Laser Drawing Robot Arm

KOMO (K-Order Markov Optimization) - Mathematical Overview

KOMO is a framework for solving motion optimization problems in robotics by focusing on configurations rather than explicit dynamics like velocity or acceleration.

Core Concepts

  • Trajectory Representation: In KOMO, trajectories are represented directly in the configuration space. This approach differs from traditional dynamics representation, which uses both position and velocity.

  • Optimization Problem Formulation: The key idea in KOMO is formulating the problem as a k-order non-linear optimization problem. The goal is to minimize a sum-of-squares cost function, subject to certain constraints. Mathematically, it is:

    \(\min_{x_{0:T}} \sum_{t=0}^{T} f_t(x_{t-k:t})^T f_t(x_{t-k:t}) + k(t, t') x_t^T x_{t'}\) \(\text{subject to } g_t(x_{t-k:t}) \leq 0 \text{ and } h_t(x_{t-k:t}) = 0\)

    Here, x_{t-k:t} represents tuples of consecutive configurations, and f_t, g_t, h_t are differentiable functions defining costs and constraints.

  • Cost and Constraints: The framework is flexible, allowing various elements in the cost vectors ‘f_t’, including transition and task-related costs. The constraints g_t and h_t ensure the solution adheres to specific requirements.

  • Gauss-Newton Optimization: KOMO utilizes the Gauss-Newton method for optimization, focusing on the global Jacobian and the pseudo-Hessian to efficiently find solutions.

Application in Robotics

KOMO is particularly useful in robotics for planning and optimizing motions. By focusing on configurations and using k-order Markov optimization, KOMO efficiently handles complex robotic tasks without the need for explicitly representing dynamic aspects like velocity and acceleration.

Mathematical Formulations

Camera Calibration and Spatial Calculations

  1. Transformation of 2D Image Data to 3D Coordinates:
    • Using intrinsic camera parameters f (focal length), p_x, and p_y (principal point coordinates), the transformation from image coordinates to world coordinates can be represented as: \(\begin{pmatrix} x \\ y \\ z \end{pmatrix} = \begin{pmatrix} \frac{(u - p_x) \cdot z}{f} \\ \frac{(v - p_y) \cdot z}{f} \\ z \end{pmatrix}\) where (u, v) are the pixel coordinates in the image, and z is the depth value at those coordinates.

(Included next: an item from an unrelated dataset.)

Calculations on TiOF₂ (P4mm) with r2SCAN+rVV10 yield a mean atomic volume of 14 Å³/atom. Calculations on the nickel iridium beryllium boride NiIrBeB (P3m1) with DFT-r2SCAN yield a mean atomic volume of 10 Å³/atom. With DFT-PBEsol, we obtain for CaNiAs (P63/mmc) a mean atomic volume of 19 Å³/atom. With r2SCAN+D4, we obtain for Sb₂OSeS (C2/m) a mean atomic volume of 23 Å³/atom. With DFT-r2SCAN, we obtain for 2H-LiTaSe₂ a mean atomic volume of 18 Å³/atom. With DFT-r2SCAN, we obtain for Li3CoNi3Al7 (R3m) a mean atomic volume of 12 Å³/atom. Calculations on intermetallic ScPdAu₃ (Cm) with DFT-r2SCAN yield a mean atomic volume of 17 Å³/atom. With DFT-r2SCAN, we obtain for the sodium strontium tin sulfide Na₂SrSnS₄ (Fmm2) a mean atomic volume of 24 Å³/atom. Experimentally, Na2SrSnS4 (R3c) has a volume of 24.32 Å³/atom (296 K, diffraction). With DFT-r2SCAN, we obtain for CaYO(BO₃) (R32) a mean atomic volume of 12 Å³/atom. Calculations on the potassium lithium telluride K₂Li₄Te₅ (Immm) with DFT-r2SCAN yield a mean atomic volume of 29 Å³/atom. With r2SCAN+rVV10, we obtain for the palladium platinum arsenide PdPtAs₄ (P2₁/c) a mean atomic volume of 18 Å³/atom. Calculations on AuSbBr₄ (C2) with DFT-r2SCAN yield a mean atomic volume of 36 Å³/atom. With DFT-r2SCAN, we obtain for Sm₄O₄Se₃ (Amm2) a mean atomic volume of 19 Å³/atom. As measured, it has a volume of 19.02 Å³/atom (293 K, diffraction). With DFT-r2SCAN, we obtain for Zn(N₃)₂ (I-42d) a mean atomic volume of 18 Å³/atom. With DFT-r2SCAN, we obtain for the tin niobium oxide Sn₂Nb₂O₇ (I4₁) a mean atomic volume of 14 Å³/atom. Calculations on AlI₂Br (Cmc2₁) with r2SCAN+D4 yield a mean atomic volume of 40 Å³/atom. Calculations on SrSb₂SeF (I4/mmm) with r2SCAN+rVV10 yield a mean atomic volume of 25 Å³/atom. Calculations on intermetallic LiCaCd (Pnma) with DFT-PBEsol yield a mean atomic volume of 25 Å³/atom. Calculations on Mo₄S₈I (P2/m) with r2SCAN+rVV10 yield a mean atomic volume of 21 Å³/atom. Calculations on TaGa3 (I4/mmm) with DFT-PBEsol yield a mean atomic volume of 15 Å³/atom. Measurements on it find a volume of 16.05 Å³/atom (diffraction). With DFT-r2SCAN, we obtain for the barium aluminum hydride BaAlH₅ (P2₁) a mean atomic volume of 12 Å³/atom. With r2SCAN+rVV10, we obtain for KPt₂Po₃ (R-3m) a mean atomic volume of 31 Å³/atom. Calculations on CsAsF₆ (R-3) with DFT-r2SCAN yield a mean atomic volume of 17 Å³/atom. Calculations on ZrRuSi (P-62m) with DFT-r2SCAN yield a mean atomic volume of 16 Å³/atom. In the lab, it shows a volume of 15.78 Å³/atom (diffraction). Calculations on CaGe₂As₂ (R-3m) with DFT-r2SCAN yield a mean atomic volume of 23 Å³/atom. Calculations on intermetallic SrGa₂Sn₄ (Amm2) with DFT-HSE06 yield a mean atomic volume of 30 Å³/atom. Calculations on the rubidium copper tantalum sulfide Rb₂CuTaS₄ (Fddd) with DFT-r2SCAN yield a mean atomic volume of 28 Å³/atom. As measured, it has a volume of 28.19 Å³/atom (diffraction). Calculations on the iridium arsenide IrAs₃ (Im-3) with DFT-r2SCAN yield a mean atomic volume of 19 Å³/atom. As measured, it has a volume of 18.97 Å³/atom (diffraction). With r2SCAN+rVV10, we obtain for the gallium aluminum fluoride GaAlF₆ (R-3) a mean atomic volume of 11 Å³/atom. With DFT-HSE06, we obtain for the lithium magnesium gallium oxide LiMg₃GaO₅ (Cm) a mean atomic volume of 9 Å³/atom. Calculations on the potassium nickel selenide K₂NiSe₂ (Immm) with r2SCAN+rVV10 yield a mean atomic volume of 25 Å³/atom. Calculations on CsRbSeO₃ (P-3m1) with DFT-r2SCAN yield a mean atomic volume of 23 Å³/atom.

In this project, the steps I used to achieve this movement was to:

  1. Filter the points related to the flashlights.
  2. Get the depth data for those pixel values and convert them to 3d position.
  3. From the pointclouds apply a PCA, get the orientation and the center point.
  4. Use KOMO to find the correct way to grasp the flashlight.
  5. Try to hold at same point and by phytagorean theorem calculate the angle to hold.